→ **YOUR ASSIGNMENT**
If a line in the entries below contains "potential", copy it.

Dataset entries
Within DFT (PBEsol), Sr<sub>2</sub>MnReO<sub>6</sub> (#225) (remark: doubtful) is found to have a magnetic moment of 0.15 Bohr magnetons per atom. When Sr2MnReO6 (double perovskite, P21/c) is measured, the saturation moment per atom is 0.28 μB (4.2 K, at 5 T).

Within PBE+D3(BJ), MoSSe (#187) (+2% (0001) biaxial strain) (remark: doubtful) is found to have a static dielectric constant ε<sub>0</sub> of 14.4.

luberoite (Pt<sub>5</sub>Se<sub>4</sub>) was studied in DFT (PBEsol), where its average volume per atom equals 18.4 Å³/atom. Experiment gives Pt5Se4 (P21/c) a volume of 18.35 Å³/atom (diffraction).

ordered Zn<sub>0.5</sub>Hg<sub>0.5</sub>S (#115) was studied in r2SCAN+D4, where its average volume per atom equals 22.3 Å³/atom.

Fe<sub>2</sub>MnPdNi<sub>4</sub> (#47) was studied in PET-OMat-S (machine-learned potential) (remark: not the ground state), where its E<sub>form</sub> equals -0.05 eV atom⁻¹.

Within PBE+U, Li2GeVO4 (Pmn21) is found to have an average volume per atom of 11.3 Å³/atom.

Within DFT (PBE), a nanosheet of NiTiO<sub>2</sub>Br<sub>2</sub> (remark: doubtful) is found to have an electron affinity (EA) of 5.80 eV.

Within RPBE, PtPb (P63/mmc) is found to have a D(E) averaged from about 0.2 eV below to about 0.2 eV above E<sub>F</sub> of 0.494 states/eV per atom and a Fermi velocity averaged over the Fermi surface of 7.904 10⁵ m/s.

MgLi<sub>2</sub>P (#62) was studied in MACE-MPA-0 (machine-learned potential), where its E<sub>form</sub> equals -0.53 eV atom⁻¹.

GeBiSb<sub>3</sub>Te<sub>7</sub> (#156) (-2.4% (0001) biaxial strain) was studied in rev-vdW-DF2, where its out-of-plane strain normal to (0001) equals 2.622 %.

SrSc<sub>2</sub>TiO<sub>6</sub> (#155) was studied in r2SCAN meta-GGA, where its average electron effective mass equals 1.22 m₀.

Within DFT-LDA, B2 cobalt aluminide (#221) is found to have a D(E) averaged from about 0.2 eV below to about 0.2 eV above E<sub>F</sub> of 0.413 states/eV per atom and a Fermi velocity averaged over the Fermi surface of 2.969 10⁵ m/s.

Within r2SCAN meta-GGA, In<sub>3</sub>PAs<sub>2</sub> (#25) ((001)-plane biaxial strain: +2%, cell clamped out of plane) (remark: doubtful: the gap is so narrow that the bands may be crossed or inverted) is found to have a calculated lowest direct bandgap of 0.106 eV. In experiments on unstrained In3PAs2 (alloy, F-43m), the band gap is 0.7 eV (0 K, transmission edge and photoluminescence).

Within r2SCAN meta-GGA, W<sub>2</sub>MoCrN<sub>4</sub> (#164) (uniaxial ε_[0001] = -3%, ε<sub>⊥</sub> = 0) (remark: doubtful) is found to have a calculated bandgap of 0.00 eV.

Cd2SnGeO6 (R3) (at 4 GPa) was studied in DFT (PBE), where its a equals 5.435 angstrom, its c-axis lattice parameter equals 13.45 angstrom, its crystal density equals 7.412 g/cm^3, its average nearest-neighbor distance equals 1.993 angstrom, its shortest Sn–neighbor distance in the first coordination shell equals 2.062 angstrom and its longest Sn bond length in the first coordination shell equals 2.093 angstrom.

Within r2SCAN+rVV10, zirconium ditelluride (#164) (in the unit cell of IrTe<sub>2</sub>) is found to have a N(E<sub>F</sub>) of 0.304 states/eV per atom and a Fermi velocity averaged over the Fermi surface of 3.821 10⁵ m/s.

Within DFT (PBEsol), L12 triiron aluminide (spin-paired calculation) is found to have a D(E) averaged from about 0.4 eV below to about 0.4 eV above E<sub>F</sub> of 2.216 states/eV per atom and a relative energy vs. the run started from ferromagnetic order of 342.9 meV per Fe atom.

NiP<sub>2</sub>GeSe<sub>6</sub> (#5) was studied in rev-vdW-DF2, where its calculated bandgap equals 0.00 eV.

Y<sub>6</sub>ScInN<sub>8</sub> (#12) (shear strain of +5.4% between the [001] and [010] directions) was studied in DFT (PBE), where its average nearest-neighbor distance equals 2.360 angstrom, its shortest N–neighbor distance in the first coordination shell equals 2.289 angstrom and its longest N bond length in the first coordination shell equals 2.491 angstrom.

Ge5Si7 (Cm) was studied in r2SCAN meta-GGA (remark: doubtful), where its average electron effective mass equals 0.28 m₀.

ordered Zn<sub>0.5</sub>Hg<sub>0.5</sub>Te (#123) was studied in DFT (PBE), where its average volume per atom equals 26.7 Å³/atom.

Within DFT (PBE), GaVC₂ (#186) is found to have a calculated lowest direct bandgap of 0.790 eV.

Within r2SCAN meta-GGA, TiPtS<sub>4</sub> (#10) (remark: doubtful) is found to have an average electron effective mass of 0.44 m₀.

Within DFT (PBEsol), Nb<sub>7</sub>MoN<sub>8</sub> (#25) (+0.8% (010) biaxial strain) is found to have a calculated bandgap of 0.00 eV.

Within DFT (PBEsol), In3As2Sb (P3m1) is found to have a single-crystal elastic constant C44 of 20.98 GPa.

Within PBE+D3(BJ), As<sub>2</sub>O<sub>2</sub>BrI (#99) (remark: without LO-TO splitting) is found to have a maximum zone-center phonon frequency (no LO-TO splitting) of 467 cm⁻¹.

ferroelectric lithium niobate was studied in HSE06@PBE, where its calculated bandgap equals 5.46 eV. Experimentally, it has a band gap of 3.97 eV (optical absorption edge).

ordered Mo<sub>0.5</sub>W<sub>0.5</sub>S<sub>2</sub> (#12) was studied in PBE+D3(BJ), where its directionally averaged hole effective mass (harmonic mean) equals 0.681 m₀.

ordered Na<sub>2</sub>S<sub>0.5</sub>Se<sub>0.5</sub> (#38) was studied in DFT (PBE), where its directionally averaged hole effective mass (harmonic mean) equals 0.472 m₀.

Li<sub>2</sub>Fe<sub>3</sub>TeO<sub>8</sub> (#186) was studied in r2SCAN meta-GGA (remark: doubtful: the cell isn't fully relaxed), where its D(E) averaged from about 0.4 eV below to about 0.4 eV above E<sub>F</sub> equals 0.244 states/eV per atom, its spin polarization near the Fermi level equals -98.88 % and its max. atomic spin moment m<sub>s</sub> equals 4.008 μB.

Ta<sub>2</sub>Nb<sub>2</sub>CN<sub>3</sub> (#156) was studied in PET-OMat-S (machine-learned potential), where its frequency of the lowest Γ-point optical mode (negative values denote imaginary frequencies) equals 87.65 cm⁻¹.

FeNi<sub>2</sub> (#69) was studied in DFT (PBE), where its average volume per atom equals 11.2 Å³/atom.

→ **ANSWER TO THIS EXERCISE**
Fe<sub>2</sub>MnPdNi<sub>4</sub> (#47) was studied in PET-OMat-S (machine-learned potential) (remark: not the ground state), where its E<sub>form</sub> equals -0.05 eV atom⁻¹.
MgLi<sub>2</sub>P (#62) was studied in MACE-MPA-0 (machine-learned potential), where its E<sub>form</sub> equals -0.53 eV atom⁻¹.
Ta<sub>2</sub>Nb<sub>2</sub>CN<sub>3</sub> (#156) was studied in PET-OMat-S (machine-learned potential), where its frequency of the lowest Γ-point optical mode (negative values denote imaginary frequencies) equals 87.65 cm⁻¹.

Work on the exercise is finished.